_Exercise set_.
A – List all the variants that the DataState enum declares in the PartialResults Strategy code.
B – State whether each of these statements agrees with the PartialResults Strategy code, answering yes or no and quoting the deciding words exactly: (i) The struct ServiceCall has a field called name of type String. (ii) In the impl block for PrepareRequest, run_bare gives a single result holding DataState::Complete. (iii) Duration is brought in from std::time.

_Extract provided_.
*** Begin section ***

PartialResults Strategy
use cano::prelude::*;
use std::time::Duration;
#[derive(Debug, Clone, PartialEq, Eq, Hash)]
enum DataState { Start, ParallelProcessing, Aggregate, Complete }
#[derive(Clone)]
struct PrepareRequest;
#[derive(Clone)]
struct ServiceCall { name: String }
impl ServiceCall { fn new(name: &str) -> Self { Self { name: name.into() } } }
#[derive(Clone)]
struct MergePartialResults;
#[task(state = DataState)]
impl PrepareRequest {
async fn run_bare(&self) -> Result<TaskResult<DataState>, CanoError> {
Ok(TaskResult::Single(DataState::ParallelProcessing))
}
}
#[task(state = DataState)]
impl ServiceCall {
async fn run_bare(&self) -> Result<TaskResult<DataState>, CanoError> {
Ok(TaskResult::Single(DataState::Aggregate))

*** End section ***

_Available data_.
*** Begin section ***

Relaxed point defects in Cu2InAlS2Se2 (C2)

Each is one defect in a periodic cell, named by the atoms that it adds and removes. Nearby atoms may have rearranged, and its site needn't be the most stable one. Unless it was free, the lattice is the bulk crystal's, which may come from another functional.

*** End section ***
*** Begin section ***

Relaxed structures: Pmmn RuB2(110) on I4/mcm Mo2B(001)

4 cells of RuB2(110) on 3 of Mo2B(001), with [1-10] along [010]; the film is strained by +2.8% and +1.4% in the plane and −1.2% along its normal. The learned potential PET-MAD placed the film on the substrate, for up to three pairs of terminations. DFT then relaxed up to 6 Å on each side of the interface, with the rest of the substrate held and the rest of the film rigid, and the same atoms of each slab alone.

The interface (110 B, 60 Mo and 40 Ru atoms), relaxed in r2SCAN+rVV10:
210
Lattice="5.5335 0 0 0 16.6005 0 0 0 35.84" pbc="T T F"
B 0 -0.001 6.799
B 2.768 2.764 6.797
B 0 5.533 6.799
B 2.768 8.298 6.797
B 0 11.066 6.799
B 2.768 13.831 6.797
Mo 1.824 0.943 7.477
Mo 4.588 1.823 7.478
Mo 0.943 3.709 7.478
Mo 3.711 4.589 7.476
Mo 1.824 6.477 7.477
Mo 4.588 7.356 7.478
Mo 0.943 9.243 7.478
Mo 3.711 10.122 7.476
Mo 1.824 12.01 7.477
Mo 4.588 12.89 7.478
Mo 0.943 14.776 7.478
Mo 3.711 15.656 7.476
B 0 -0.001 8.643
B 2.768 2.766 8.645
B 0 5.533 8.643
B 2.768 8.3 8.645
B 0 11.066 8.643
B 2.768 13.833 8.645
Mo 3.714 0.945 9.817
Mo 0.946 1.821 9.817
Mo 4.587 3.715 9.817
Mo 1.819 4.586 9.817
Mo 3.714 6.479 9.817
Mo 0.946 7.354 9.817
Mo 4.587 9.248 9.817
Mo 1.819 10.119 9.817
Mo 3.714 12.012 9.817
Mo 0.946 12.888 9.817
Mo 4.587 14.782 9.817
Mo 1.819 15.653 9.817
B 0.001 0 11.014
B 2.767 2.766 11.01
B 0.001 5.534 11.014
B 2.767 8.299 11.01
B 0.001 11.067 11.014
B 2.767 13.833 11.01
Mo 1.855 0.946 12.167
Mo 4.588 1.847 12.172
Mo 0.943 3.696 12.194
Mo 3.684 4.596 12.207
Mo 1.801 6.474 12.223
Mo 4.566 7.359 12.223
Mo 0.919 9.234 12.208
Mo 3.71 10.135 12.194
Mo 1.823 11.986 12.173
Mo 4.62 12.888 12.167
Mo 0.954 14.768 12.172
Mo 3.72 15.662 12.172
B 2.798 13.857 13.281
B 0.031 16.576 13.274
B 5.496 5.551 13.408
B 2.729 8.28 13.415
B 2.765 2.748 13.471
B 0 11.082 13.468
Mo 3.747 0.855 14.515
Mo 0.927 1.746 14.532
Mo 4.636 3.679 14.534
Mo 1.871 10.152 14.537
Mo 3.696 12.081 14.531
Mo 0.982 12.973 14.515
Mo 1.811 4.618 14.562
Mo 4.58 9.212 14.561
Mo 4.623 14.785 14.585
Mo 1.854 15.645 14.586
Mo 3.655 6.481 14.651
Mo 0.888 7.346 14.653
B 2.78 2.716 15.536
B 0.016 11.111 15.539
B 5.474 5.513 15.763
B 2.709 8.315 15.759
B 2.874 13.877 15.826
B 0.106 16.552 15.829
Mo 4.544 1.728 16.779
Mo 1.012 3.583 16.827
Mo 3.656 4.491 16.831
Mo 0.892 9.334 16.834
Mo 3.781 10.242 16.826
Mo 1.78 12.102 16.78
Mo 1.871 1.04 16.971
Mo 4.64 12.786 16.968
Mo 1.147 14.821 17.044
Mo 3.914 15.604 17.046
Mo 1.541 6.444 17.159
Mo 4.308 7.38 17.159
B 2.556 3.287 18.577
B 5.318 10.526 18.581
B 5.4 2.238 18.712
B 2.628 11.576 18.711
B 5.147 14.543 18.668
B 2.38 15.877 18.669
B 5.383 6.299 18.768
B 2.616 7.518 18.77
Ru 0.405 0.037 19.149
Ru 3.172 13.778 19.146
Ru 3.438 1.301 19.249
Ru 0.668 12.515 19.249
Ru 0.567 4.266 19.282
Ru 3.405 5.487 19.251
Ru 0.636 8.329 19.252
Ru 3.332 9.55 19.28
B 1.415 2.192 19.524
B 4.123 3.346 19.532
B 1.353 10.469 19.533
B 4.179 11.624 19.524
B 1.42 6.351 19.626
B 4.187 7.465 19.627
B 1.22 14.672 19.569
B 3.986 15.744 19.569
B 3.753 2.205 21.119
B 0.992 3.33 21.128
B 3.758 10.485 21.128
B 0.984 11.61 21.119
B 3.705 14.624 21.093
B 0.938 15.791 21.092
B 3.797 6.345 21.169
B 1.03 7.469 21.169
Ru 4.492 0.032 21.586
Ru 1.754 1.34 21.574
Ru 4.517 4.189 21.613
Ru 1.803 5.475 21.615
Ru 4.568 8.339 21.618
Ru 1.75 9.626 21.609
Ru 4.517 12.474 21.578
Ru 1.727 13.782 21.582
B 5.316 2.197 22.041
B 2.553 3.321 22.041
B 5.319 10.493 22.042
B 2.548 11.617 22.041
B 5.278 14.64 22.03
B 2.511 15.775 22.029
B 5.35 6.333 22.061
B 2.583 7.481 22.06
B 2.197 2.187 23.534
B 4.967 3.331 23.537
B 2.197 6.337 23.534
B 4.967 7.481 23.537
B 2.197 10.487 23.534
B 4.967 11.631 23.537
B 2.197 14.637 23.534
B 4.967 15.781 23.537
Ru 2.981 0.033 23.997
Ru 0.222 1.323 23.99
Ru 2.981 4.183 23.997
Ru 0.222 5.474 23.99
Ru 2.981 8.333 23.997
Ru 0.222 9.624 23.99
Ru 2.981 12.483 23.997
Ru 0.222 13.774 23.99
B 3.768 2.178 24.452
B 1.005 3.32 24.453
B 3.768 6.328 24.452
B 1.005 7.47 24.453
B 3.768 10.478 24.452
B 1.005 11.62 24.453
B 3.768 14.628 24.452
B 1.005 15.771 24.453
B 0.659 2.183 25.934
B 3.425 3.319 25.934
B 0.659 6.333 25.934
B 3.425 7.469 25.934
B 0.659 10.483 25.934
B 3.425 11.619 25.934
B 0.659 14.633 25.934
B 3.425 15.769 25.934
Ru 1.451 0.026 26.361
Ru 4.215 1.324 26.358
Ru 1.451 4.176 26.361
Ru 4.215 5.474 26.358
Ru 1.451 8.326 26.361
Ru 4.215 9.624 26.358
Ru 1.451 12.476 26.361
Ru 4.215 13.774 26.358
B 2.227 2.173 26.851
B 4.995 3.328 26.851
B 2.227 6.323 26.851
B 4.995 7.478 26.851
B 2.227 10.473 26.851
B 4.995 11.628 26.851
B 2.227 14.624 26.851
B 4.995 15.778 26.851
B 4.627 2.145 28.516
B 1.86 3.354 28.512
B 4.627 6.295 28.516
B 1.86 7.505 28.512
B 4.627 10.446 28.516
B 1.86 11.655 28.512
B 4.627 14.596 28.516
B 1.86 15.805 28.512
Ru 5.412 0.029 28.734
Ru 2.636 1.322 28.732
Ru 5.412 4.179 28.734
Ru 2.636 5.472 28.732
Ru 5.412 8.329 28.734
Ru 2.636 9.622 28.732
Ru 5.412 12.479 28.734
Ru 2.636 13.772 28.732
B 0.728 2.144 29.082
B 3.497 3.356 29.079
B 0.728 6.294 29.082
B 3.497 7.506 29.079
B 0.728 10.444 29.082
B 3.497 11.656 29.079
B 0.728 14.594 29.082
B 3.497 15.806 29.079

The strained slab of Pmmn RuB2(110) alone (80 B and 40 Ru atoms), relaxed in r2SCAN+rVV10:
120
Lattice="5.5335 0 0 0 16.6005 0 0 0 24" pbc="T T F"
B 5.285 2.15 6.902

*** End section ***

_Task-by-task solutions_.
A –
- Start
- ParallelProcessing
- Aggregate
- Complete

B –
(i) Yes: "struct ServiceCall { name: String }"
(ii) No: "Ok(TaskResult::Single(DataState::ParallelProcessing))"
(iii) Yes: "use std::time::Duration;"